(Assigned task)
Below are some records; output exactly the lines from the line with "Experimentally, YbS (Fm-3m)" to the line with "When unstrained CdCr2Se4", both ends kept, and nothing more.

[Saved entries]
DFT results

Experimentally, SnO2 (P42/mnm) has a volume of 11.92 Å³/atom (diffraction). GGA-PBEsol gives tin dioxide (SnO₂) (P3₁21, #152) a volume of 16 Å³ per atom.
LDA predicts that In₂NSb (P4̄m2, #115) (remark: doubtful: it includes the strain energy of another functional's geometry) has an energy of formation of 0.2 eV per atom.
GGA-PBE predicts that ordered CsPbCl₁.₅Br₁.₅ (P4̄m2, #115) (under biaxial strain of +3% in the (001) plane, other dimensions fixed) (remark: doubtful) has an energy relative to the unstrained cell of 10.03 meV/atom.
GGA-PBEsol predicts that a sheet of CdPSe3 (+2% biaxial strain in its plane) has an energy relative to the unstrained cell of 5.582 meV/atom and a mean in-plane stress, positive in tension of 1.270 N/m.
HSEsol gives ordered Hf₀.₅Zr₀.₂₅Ti₀.₂₅O₂ (P4̄2m, #111) (+1.2% equibiaxial strain in (001)) a computed band gap of 5.0 eV.
GGA-PBEsol predicts that B-niobium(V) oxide has a hole mass (harmonic mean over directions) of 4.088 m_e.
Experimentally, YbS (Fm-3m) has a volume of 22.87 Å³/atom (diffraction). r²SCAN gives rock salt ytterbium monosulfide a volume of 21 Å³ per atom.
When CsBr (Pm-3m) is measured, the band gap is 7.3 eV. PBE0 gives B1 cesium bromide a computed smallest direct gap of 6.220 eV.
When unstrained CdCr2Se4 (spinel, Fd-3m) is measured, the band gap is 1.32 eV. WC gives spinel cadmium chromium selenide (ε_[111] = -2%, uniaxial) a computed band gap of 0.4 eV.
Experimentally, BN (cubic (fcc), F-43m) at ambient pressure has a = 3.615 Å. Experimentally, BN (cubic, F-43m) at ambient pressure has a density of 3.4 g/cm³. GGA-PBE gives c-boron nitride (pressurized to 3 GPa) a lattice constant a of 3.616 Å, a density of 3.486 g/cm³, a mean distance to the nearest neighbour of 1.566 Å, a shortest distance from N to its first shell of neighbours of 1.566 Å, a longest distance from N to its first shell of neighbours of 1.566 Å and a change in volume of -0.790 %.
When AlPO4 (P3121) is measured, the formation enthalpy is -1733 kJ/mol (hexagonal, 298 K). GGA-PBE gives berlinite AlPO4 (P3121) an energy of formation of -2.6 eV per atom.
Experiment gives NaInSe2 (R-3m) a volume of 23.79 Å³/atom (diffraction). GGA-PBE gives NaInSe2 (R-3m) a volume of 25 Å³ per atom.
PBE+U gives Ca₅Mn₄O₁₂ (P6̄2m, #189) a computed gap between filled and empty bands at the mesh's k-points, which can be wider than the band gap (0 if under 0.1 eV) of 0.40 eV.
Measurements on CsO3Cl (R3m) find a volume of 19.67 Å³/atom (298 K, diffraction). PET-OMat-S (machine-learned potential) predicts that CsO₃Cl (Pnma, #62) has a volume of 24 Å³ per atom.
SevenNet-l3i5 (machine-learned potential) predicts that TlCuAl2O4 (P-6m2) (remark: without LO-TO splitting) has a top optical phonon of 758 cm⁻¹.
PBE+D3(BJ) gives In₂BiF (P4/nmm, #129) (-0.8% equibiaxial strain in (001)) (remark: doubtful) a lattice constant c of 12.34 Å and a strain normal to the (001) plane of 0.487 %.
LDA gives Pb₂SnTi₃O₉ (P4/mmm, #123) a computed band gap of 1.3 eV.
rev-vdW-DF2 gives GaAl5P3As3 (P3m1) a volume of 22 Å³ per atom.
PBE+U gives Eu₂Cu₃P₂As₂ (Ibam, #72) a net moment of 1.5 μB per atom.
PW91 predicts that fcc Ir (Fm-3m) has a density of states within about 0.2 eV of the Fermi level of 0.905 states/eV per atom and a mean Fermi velocity of 7.971 10⁵ m/s.
GGA-PBE predicts that ordered Sn₀.₅Si₀.₅O₂ (P3̄m1, #164) has a density of 2.599 g/cm³, a mean distance to the nearest neighbour of 1.744 Å and a lattice constant a of 5.601 Å.
MACE-MPA-0 (machine-learned potential) gives LiAgB₂C₂ (P3̄m1, #164) an elastic constant C11 of 410.1 GPa, an elastic constant C12 of 117.5 GPa, an elastic constant C13 of 21.85 GPa, an elastic constant C33 of 64.62 GPa and an elastic constant C44 of -13.18 GPa.
HSE06@PBE gives sodium arsenide (Na₃As) (Fm3̄m, #225) a computed band gap of 0.8 eV.
Stillinger-Weber (force field) gives ordered Zn₀.₅Hg₀.₅S (P4̄m2, #115) a shear modulus (Hill average) of 21.81 GPa, a Young's modulus (Hill average) of 59.82 GPa, an elastic constant C11 of 124.0 GPa, an elastic constant C12 of 52.24 GPa, an elastic constant C13 of 61.60 GPa and an elastic constant C33 of 99.50 GPa.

SrCo<sub>2</sub>O<sub>3</sub> [Cmmm], +3.38% [001]/[010] shear strain
functional: r2SCAN
near-Fermi-level density of states (DOS, window half-width ≈ 0.2 eV): 0.410 states/eV per atom
spin polarization ratio near the Fermi energy: -47.65 %
E(ε) − E(0): 0.860 meV per atom
shear stress component: 0.625 GPa

Mn<sub>3</sub>FePt<sub>4</sub> [P4/mmm]
functional: PBEsol
remark: not the ground state
near-Fermi-level density of states (DOS, window half-width ≈ 0.2 eV): 0.757 states/eV per atom
spin polarization ratio near the Fermi energy: -7.61 %
maximum atom-resolved spin moment: 3.653 μ_B
E<sub>MAE</sub> (easy axis > 0): 1.981 meV per atom
magnetocrystalline anisotropy energy per unit volume (positive values favor an easy axis): 22.51 MJ/m³
orbital magnetic moment of the most magnetic element: 0.036 μ_B

FrCrTe2 [R-3m, no. 166], fixed FrCrSe2 cell
functional: PBEsol
near-Fermi-level density of states (DOS, window half-width ≈ 0.2 eV): 0.149 states/eV per atom
spin polarization ratio near the Fermi energy: 30.63 %
G<sub>Hill</sub>: 30.04 GPa
aggregate Young's modulus Y (VRH): 80.40 GPa
elastic constant C<sub>11</sub>: 117.7 GPa
elastic constant C<sub>12</sub>: 49.30 GPa

Y<sub>2</sub>Ni<sub>4</sub>In<sub>3</sub> [P-3m1]
functional: AM05
near-Fermi-level density of states (DOS, window half-width ≈ 0.2 eV): 0.644 states/eV per atom

Cu2Sn [P63/mmc]
functional: vdW-DF-C09
near-Fermi-level density of states (DOS, window half-width ≈ 0.2 eV): 0.280 states/eV per atom

In<sub>2</sub>Cu<sub>3</sub>SnSb<sub>3</sub> [Cm]
functional: r2SCAN
near-Fermi-level density of states (DOS, window half-width ≈ 0.2 eV): 0.442 states/eV per atom

Ti<sub>2</sub>Sn [P6<sub>3</sub>/mmc], -1.2% isotropic strain within the (10-10) plane
functional: N12
near-Fermi-level density of states (DOS, window half-width ≈ 0.2 eV): 0.621 states/eV per atom
E(ε) − E(0): 4.719 meV per atom
direction-averaged in-plane stress σ<sub>ip</sub> (positive for tension): -3.239 GPa

ZrMnPd<sub>6</sub> [P4/mmm]
functional: HSE06
near-Fermi-level density of states (DOS, window half-width ≈ 0.2 eV): 0.293 states/eV per atom
spin polarization ratio near the Fermi energy: -8.53 %
maximum atom-resolved spin moment: 4.539 μ_B

TiMoCo<sub>3</sub>Pt<sub>3</sub> [P-4m2], -0.75% isotropic strain within the (001) plane
functional: PBEsol
near-Fermi-level density of states (DOS, window half-width ≈ 0.2 eV): 0.943 states/eV per atom
spin polarization ratio near the Fermi energy: -40.53 %
maximum atom-resolved spin moment: 1.340 μ_B
E(ε) − E(0): 1.905 meV per atom
direction-averaged in-plane stress σ<sub>ip</sub> (positive for tension): -2.979 GPa

V<sub>2</sub>Cu<sub>3</sub>Pd<sub>3</sub> [Fmmm]
functional: PBEsol
near-Fermi-level density of states (DOS, window half-width ≈ 0.2 eV): 1.090 states/eV per atom
spin polarization ratio near the Fermi energy: 86.50 %
G<sub>Hill</sub>: 63.47 GPa
aggregate Young's modulus Y (VRH): 170.4 GPa
maximum atom-resolved spin moment: 1.991 μ_B
ν<sub>H</sub>: 0.342

MoMn<sub>2</sub>Al<sub>5</sub> [I4/mmm]
functional: r2SCAN
near-Fermi-level density of states (DOS, window half-width ≈ 0.2 eV): 0.433 states/eV per atom
spin polarization ratio near the Fermi energy: 19.20 %
maximum atom-resolved spin moment: 2.802 μ_B

AgAuNiSn [P3m1], at 2.5 GPa
functional: HSEsol
near-Fermi-level density of states (DOS, window half-width ≈ 0.2 eV): 0.258 states/eV per atom
average v<sub>F</sub>: 5.819 10⁵ m/s

Ta2Nb2VC5 [R3m], +1.5% biaxial strain in the (0001) plane
functional: r2SCAN
near-Fermi-level density of states (DOS, window half-width ≈ 0.2 eV): 0.366 states/eV per atom
direction-averaged in-plane stress σ<sub>ip</sub> (positive for tension): 8.500 GPa

Ni<sub>2</sub>In<sub>3</sub> [P-3m1], uniaxial [0001] strain of -1.2%
functional: HSE06
near-Fermi-level density of states (DOS, window half-width ≈ 0.2 eV): 0.259 states/eV per atom

Ti5TaSb2 [P-4m2], -1% uniaxial strain along [001]
functional: PBEsol
remark: doubtful: the average over energy may be far from the value at the Fermi level itself, and can even change the other way
near-Fermi-level density of states (DOS, window half-width ≈ 0.2 eV): 1.544 states/eV per atom

CsCl-type IrAl, at a pressure of 16 GPa
functional: AM05+SOC
near-Fermi-level density of states (DOS, window half-width ≈ 0.2 eV): 0.228 states/eV per atom
average v<sub>F</sub>: 4.655 10⁵ m/s

Ni5GaAs [P4/mmm]
functional: HSE06
near-Fermi-level density of states (DOS, window half-width ≈ 0.2 eV): 0.104 states/eV per atom

CeCu2Al3 [P6/mmm]
functional: HSE06
near-Fermi-level density of states (DOS, window half-width ≈ 0.2 eV): 0.233 states/eV per atom
spin polarization ratio near the Fermi energy: 3.41 %
maximum atom-resolved spin moment: 0.985 μ_B

B<sub>4</sub>N<sub>3</sub>Sb [Amm2]
functional: r2SCAN
near-Fermi-level density of states (DOS, window half-width ≈ 0.2 eV): 0.159 states/eV per atom

ZrAlNi6 [P4/mmm]
functional: AM05
near-Fermi-level density of states (DOS, window half-width ≈ 0.2 eV): 0.801 states/eV per atom

NiCo2CuSn2 [Immm]
functional: PBEsol
near-Fermi-level density of states (DOS, window half-width ≈ 0.2 eV): 1.043 states/eV per atom
spin polarization ratio near the Fermi energy: -6.30 %
maximum atom-resolved spin moment: 0.211 μ_B

IrPtPdSi<sub>3</sub> [P4mm], at a pressure of 20 GPa
functional: LDA
near-Fermi-level density of states (DOS, window half-width ≈ 0.2 eV): 0.504 states/eV per atom

ZrAu<sub>6</sub>Al [P4/mmm]
functional: HSE06
near-Fermi-level density of states (DOS, window half-width ≈ 0.2 eV): 0.408 states/eV per atom

ScPd2Cd [Fm-3m]
functional: revTPSS
near-Fermi-level density of states (DOS, window half-width ≈ 0.2 eV): 0.574 states/eV per atom
average v<sub>F</sub>: 6.300 10⁵ m/s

(Exercise output)
Experimentally, YbS (Fm-3m) has a volume of 22.87 Å³/atom (diffraction). r²SCAN gives rock salt ytterbium monosulfide a volume of 21 Å³ per atom.
When CsBr (Pm-3m) is measured, the band gap is 7.3 eV. PBE0 gives B1 cesium bromide a computed smallest direct gap of 6.220 eV.
When unstrained CdCr2Se4 (spinel, Fd-3m) is measured, the band gap is 1.32 eV. WC gives spinel cadmium chromium selenide (ε_[111] = -2%, uniaxial) a computed band gap of 0.4 eV.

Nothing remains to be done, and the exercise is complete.